William Mudge was a son of Dr John Mudge of Plymouth, and a grandson of Zachariah Mudge; and was himself born in Plymouth on 1 December 1762. He early on showed some interest in joining the Army and entered the Royal Military Academy, Woolwich in 1777. In 1779, he received a commission as second lieutenant in the Royal Artillery, and fought in the American War of Independence under General Cornwallis in Carolina, where he was promoted to first lieutenant in 1781. On his return home, he was stationed at the Tower of London, where he also lived, but found himself with an excess of spare time, and asked his superiors if he could use this time to study ‘ the higher mathematics’ and mechanics, and, in doing so, became an expert mathematician.
At about this time, the Revolution in France was making it an urgent necessity to accurately map for military purposes, the geography and topography of Great Britain, and the idea of the Ordnance Trigonometrical Survey was born.
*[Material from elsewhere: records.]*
Calculated properties

compound; symmetry; case; theory; result
ZrNbNO3; P2_1; (100) face, 14.9 Å thick film; HSE06; "average nearest-neighbor distance ⟨dNN⟩ 1.986 Å; distance between the top and bottom atomic planes of the slab 14.24 Å; minimum distance between any two atoms 1.837 Å"
Ba3Al4; Immm; (010) face, 12.7 Å thick film; HISS; work function Φ 2.61 eV
Sn2GeSi11; P1; arsenic substitutional on tin (As_Sn) (next to 2 Si and 2 Sn), 1 of 4 replaced; r2SCAN; substitutional energy -0.29 eV
MgSc4PdCu2; R-3m; (11-20) surface, 7.0 Å film; PBEsol; work function Φ 3.67 eV
HfPtNiIn; -; film, in (110) orientation,, approximately 9 Å thick, with Sn on the outermost In sites; PBEsol; theoretical bandgap 0.00 eV
Zr6S3Se8Cl; -; nanosheet, dopant pair: middle; HSE06; largest local magnetic moment (spin contribution) 0.022 μB
Sr2Cu4ZnSi3; P-4m2; neutral strontium self-interstitial (Sr_i), 30-atom cell, chemical potentials of the pure elements; SevenNet-l3i5 (machine-learned potential); energy of formation 3.49 eV
YZrSb; I4/mmm; lead substitutional on antimony (Pb_Sb), 1 of 10 replaced; PBEsol; N(E) within ~0.4 eV of EF 0.918 states/eV per atom
RuPtNi2; I-4m2; (100) surface, 7.3 Å film; LDA; N(E) within ~0.2 eV of EF 1.688 states/eV per atom
CoCuO3; R-3; neutral vacancy on the cobalt sublattice (V_Co), 40 atoms/cell; PBEsol; "N(E) within ~0.4 eV of EF 0.813 states/eV per atom; degree of spin polarisation around EF -4.21 %; total magnetization of the cell 2.866 μB; largest local magnetic moment (spin contribution) 0.478 μB"
HfSTe; Pm; nanosheet, 2 monolayers; r2SCAN+D3(BJ); cleavage energy Ecl 0.31 J/m^2
Zr8ZnN4; P-1; neutral Zn interstitial, 26-atom cell; MS-B86bl; N(E) within ~0.4 eV of EF 0.476 states/eV per atom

Mudge did not originate the idea: this was a General Roy, who then asked what officers of the Artillery and Engineers were best qualified to do this work, and the names of Lieut.Colonel Edward Williams and Lieutenant Mudge were immediately put forward, as easily the best qualified to do so. Col. Williams, as the senior officer, acted as head of the Ordnance Survey, with Mudge working under him, but Williams died in 1798, and then Mudge took over as director.
Sir Joseph Banks, President of the Royal Society at that time, who was so impressed by the ‘zeal, diligence and ability’ of Mudge in the work he had done so far, said that there would be no doubt about his being elected to the Royal Society that year, and he was duly elected.
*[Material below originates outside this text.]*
Computed values

[r2SCAN+rVV10 with HSE06 band edges] P3221 SiO2(10-10) on P2/c InNbO4(010): valence band lineup (SiO₂ measured from InNbO₄) = 0.429 eV, conduction band lineup (SiO₂ measured from InNbO₄) = 3.42 eV
[r2SCAN+rVV10 with HSE06 band edges] Fd-3m Si (110) covered by I-42d AgGaS₂ (110): valence band lineup (AgGaS₂ measured from Si) = -1.15 eV, conduction band lineup (AgGaS₂ measured from Si) = 0.00613 eV
[r2SCAN+rVV10] film of P4₂/mnm MgF₂ (100) on Pm-3m KZnF₃ (100): work of separation (WoS) = 0.757 J/m2, shortest film–substrate distance = 1.88 Å, interfacial dipole energy = 1.20 eV
[r2SCAN+rVV10 with HSE06 band edges] P4₂/mnm IrO₂ (110) on top of Fm-3m MgO (100) (remark: this method failed a lab check: a barrier's change between two metals on one substrate): φBn = 4.48 eV, φBp = 2.21 eV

So, William now set about the triangulation of Great Britain, a job that required him to be out in the field most of the time, and a project that took him thirty years to complete. Thus, it was largely due to William Mudge that the foundation work for the Ordnance Survey was done.
He was promoted brevet major in 1801, regimental major in 1803, and lieutenant colonel in 1804.
While working on the Survey, he actually lived in the Tower of London, where the work was based, but in 1808, he bought a house in Holles Street, where he lived for the rest of his life.
In addition to the work of the Survey, in 1809, he was appointed Lieutenant Governor of the Royal Military Academy at Woolwich, and public examiner at the newly founded Addiscombe Military Seminary, and he made sure that surveying was part of the curriculum at both establishments.
In 1813, it was determined to extend the meridian arc of longitude into Scotland. Mudge superintended this, sometimes doing the measurements himself, sometimes helped by his son, Richard Zachariah Mudge (q.v.).
On 4 June, he was promoted brevet colonel, and in 1814 regimental colonel. In 1817, he was awarded a degree of LL.D from the University of Edinburgh. In 1818, he was appointed a commissioner to the new board of longitude. In 1819, he was visited at work by the King of Denmark, and he presented Mudge with a gold chronometer, a fitting climax to an industrious life.
In the same year, he began the survey of Scotland, and was finally promoted to major-general. He died on 17 April, 1820, aged 57.